Joint Christmas Message 2016
from Bishop John McDowell, Church of Ireland Bishop of Clogher, and
Mgr Joseph McGuinness, Diocesan Administrator of Clogher
When the great biblical scholar Monsignor Ronald Knox was only four years old he was asked by one of his parents what he did when he couldn’t sleep at night. He is said to have replied: “I lie awake and think about the past” – an unusual answer for a child.
Over the past twelve months we on this island have been invited to think a great deal about the past – or more precisely the past of 100 years ago – a time of revolution and war. It was a time of unprecedented violence in Ireland and in the world and we have every reason to be thankful that we now no longer resort to violence to settle our differences.

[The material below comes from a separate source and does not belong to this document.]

A fitted model's guesses for materials that may not exist (not simulated directly).

ML-r²SCAN run on amorphous Hf65Ba35 (remark: a learned potential made the glass; the modulus is about 15% above a fully relaxed glass's) finished: Young modulus = 30 GPa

However it is not so very different today in other places. Although there is no world war there are wars all over the world, and empires continue to be built and to collapse in violence. It is not even all that different from 2000 years ago when the child Jesus came into the world in the stable of Bethlehem. Jesus was born into a violent world, into an Empire founded on violence; and almost immediately that violence threatened him, in the form of King Herod, the servant of the Roman Empire. In the words of the Christmas carol: “So he gave the word to slay, and slew the little childer…”
As then in Bethlehem, so now in Aleppo, Mosul, Cairo… the emperors of the modern world use their servants and the little children are slain. Sometimes, in the face of such darkness, we may wonder how the world holds together at all. For Christians the answer lies with the child in the manger, the Son sent by his Father to be a light that can never be overcome by darkness and to bring into the world a depth of love so great that it can never be overcome by any hatred or violence.
That light and love of the Son abides in the hearts of all of those born by water and the Spirit. Knowing this, we can never lose hope. Nor should we cease to support in prayer and in action all who are suffering the consequences of the violence of this world. May the Christmas season renew within us all the gifts of hope, charity and peace. May we not lie awake thinking about the past, fearful about the present or apprehensive about the future.
Instead may our hearts be touched by the peace of the child Jesus, whose hand closes round Mary’s finger and with irresistible tenderness pulls down her love on him. May the tenderness of that love surround you and yours this Christmas.